Outdated and arbitrary
Next, the UPA government tabled amendments to the Prevention of Corruption Act (PCA) in Rajya Sabha last year. This will make the lokpal both outdated and arbitrary. For example, the PCA amendment bill makes bribe-giving a punishable offence on the same level as bribe-taking. Whether all kinds of bribe-giving, particularly the coerced ones, must be criminalised like other kinds of collusive or consensual bribery, which works to grease the wheels of the bureaucracy, is a different debate. While the lokpal will look into complaints of bribe-giving more as an incidental element of corruption of public servants, the PCA amendment bill makes it a major offence requiring proper investigation in order to punish the bribe-giver. The Lokpal Act will have to be amended in order to cover this important aspect of the anti-corruption legal framework.

Then again, the clauses empowering the lokpal to attach, confiscate and forfeit the property of officers accused of corruption look draconian in comparison with the clauses on the same subject in the PCA Amendment Bill. The safeguards such as the right of the accused to receive a show-cause notice from the court prior to an attachment order, the right of appeal against an attachment order, right of persons having interests in the attached properties to be heard before properties are attached, confiscated or forfeited are all found in the proposed amendments. The lokpal, bereft of such safeguards, looks like a tailor-made recipe for abuse of power.

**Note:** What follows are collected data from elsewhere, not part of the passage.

Computed values

the gas-phase protolysis CoCl2 + HI → CoClI + HCl
functional: ωB97X-D3(BJ)
length of the new cobalt–iodine bond in the first reaction product: 2.40 Å
BO_Mayer(Co–I) of the new bond in product 1: 1.27
Hirshfeld partial charge on the Co atom of the first product: 0.38 e
distance between the newly bonded H and Cl atoms in the second product: 1.28 Å
Mayer bond order between the newly bonded H and Cl atoms in the second product: 0.99

bare W(110), reaction [S]* + MoO2Cl2 → Cl* + [S]MoO2Cl* at a full inhibitor layer of butanethiol (bound by BuSH → C4H9* + S* + ½ H2; 2.7 per nm²), 1.48 nm² cell, gas at 10 Pa
functional: transition-state theory on r2SCAN+rVV10
remark: not checked against measurements; from a constrained structure, not a true saddle; the adsorbed precursor is ionized, so this holds only at about one per cell; the product can fall back, so it assumes a further step that takes 1 s; the top may be a constrained point on the way into the layer; with estimated vibrations
log10 of the net rate per site in s⁻¹ at 250 °C, ignoring competing reactions: -8.1
log10 of the net rate per site in s⁻¹ at 400 °C, ignoring competing reactions: -9.4
log10 of the net rate per site in s⁻¹ at 550 °C, ignoring competing reactions: -10.3

tetragonal (P42/nmc) HfO2 with N on 1.56% of the anion sites and F on 1.56% of the anion sites, Hf32O62NF periodic cell, no epitaxial constraint, relaxed lattice
functional: r2SCAN+rVV10
remark: not checked against measurements
theoretical band gap (counting any defect levels): 4.57 eV

cyclo[CH(CH(CH3)2)CH2CH2CH(CH3)CH2CH2] adsorbed on Ru(10-15)
functional: detailed balance with unit sticking on r2SCAN+rVV10//rev-vdW-DF2
remark: the same calculation in rev-vdW-DF2 missed its lab check on binding energies
log10 k_des (s⁻¹) at 200 °C: -1.2
log10 k_des (s⁻¹) at 300 °C: 2.1
log10 k_des (s⁻¹) at 400 °C: 4.3

homogeneous gas-phase protolytic reaction between SiH(CH3)3 and HCl producing SiCl(CH3)3 and H2
functional: PW6B95-D3(BJ)//ωB97X-D3(BJ)
enthalpy of reaction at 298 K: -103.5 kJ/mol

t-ZrO2 (001) slab in vacuum (P42/nmc, 6 cation layers), indices referred to a 3.6 × 3.6 × 5.2 Å cell, 1 × (2 N substituting for 3 O) per 26 Å² surface cell on each side
functional: LDA on r2SCAN+rVV10 geometries
remark: not checked against measurements
polymorph energy of the bulk from which the slab was cut, measured from the monoclinic (P21/c) bulk: 54.7 meV per cation

asymmetric Σ5 (430)/(100) [001] tilt boundary in fcc iridium
functional: GGA-PBEsol
remark: not checked against measurements
W_sep: 4.83 J/m²

Hf0.5Zr0.5O2, tetragonal, S.G. P42/nmc, cation sites 3.12% Ge and 3.12% Ti, σ = 0, single SQS configuration, Hf15Zr15GeTiO64
functional: LDA
remark: the same calculation in r2SCAN+rVV10 missed its lab check; the cell is held, and may deform if free
average clamped static dielectric constant: 42.7
lowest principal static dielectric constant at constant strain: 21.0
middle principal static relative permittivity at fixed strain: 51.1
largest principal static dielectric constant at fixed strain: 56.1

Al5Mo in R-3c, randomly placed Al atoms on Mo sites, 6.2 per 100 lattice sites, or 38% of the Mo sites
functional: r2SCAN on PBEsol geometries
DOS at EF: 0.35 states/(eV atom)

transformation of HF plus SiCl(SiH3)3 into HCl plus SiF(SiH3)3 under aqueous conditions, 1 molar in pure water, molecules treated as undissociated, explicit solvent omitted
functional: ωB97M-V/SMD//B3LYP-D4
remark: checked against only a few measurements; the continuum hydrates HF too weakly
Gibbs free energy change for the reaction at 25 °C: -9.4 kJ/mol
change in electronic energy on reaction: -3.2 kJ/mol

non-crystalline Al2O3 with 7.2 surface OH groups per square nanometer, reaction O-H* + MoCl5 → O-MoCl4* + HCl at a full inhibitor layer of iodoethane (bound by EtI + H* → C2H5* + HI; 4.5 per nm²), less one molecule per cell,, 1.11 nm² surface unit cell, gas-phase pressure of 10 Pa
functional: transition-state theory on optB88-vdW//r2SCAN+rVV10
remark: not checked against measurements; one patch of a glass that a learned potential made; the slab has a lower form; with estimated vibrations
Arrhenius parameter Ea for the rate constant from the adsorbed state at 400 °C: 0.66 eV
log10 of the first-order rate constant for reaction of the adsorbed species, in s⁻¹, at 400 °C: 6.7
log10 of the backward rate constant (s⁻¹) at 400 °C: 7.4
log10 of the reactive sticking coefficient at 400 °C: -4.4

Si(CH3)(N(C(CH3)(NCH(CH3)2))(CH(CH3)2)) adsorbed on Cu(111)
functional: RPBE//rev-vdW-DF2
remark: the same calculation in rev-vdW-DF2 missed its lab check
formation energy (gas-phase reference states: CH4, SiH4, NH3, H2): 9.74 eV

There is at least one bill pending in parliament which has become outdated due to the passage of the Lokpal Act. The Whistleblowers Protection Bill passed by Lok Sabha makes the CVC the point for receipt and inquiry into complaints of corruption against central government officers. There is no mention of the lokpal at all in this bill. Further, it does not permit a whistleblower to make a complaint against the PM for corruption, unlike the Lokpal Act, where such complaints must be received and inquired into through a special mechanism.

Whistleblowers who wish to complain about corruption against officers in states that have no lokayuktas or vigilance commissions are completely at the mercy of their governments. On one hand the Whistleblowers Bill does not provide for the creation of any autonomous body for investigating such complaints; on the other, the states have been given a year to set up or bring their lokayuktas in line with the central Lokpal Act with no consequences flowing for delays or refusals. Despite best intentions of the government, these efforts do not add up neatly to establish a strong anti-corruption framework for the country but amount to putting the cart before the horse.

While preaching the noble practice of charity, Jesus Christ once said: “Do not let your right hand know what your left hand is doing.” Unfortunately, the various actors, including civil society voices demanding strong anti-corruption systems and procedures, seem to be unwittingly following this principle for all the wrong reasons by not taking a holistic view of the legal architecture covering the efforts to combat corruption. This way more harm than good is likely to be done, leaving the accused and the victimised confounded, the courts bewildered, and only the mischievous lawyers laughing their way to the banks.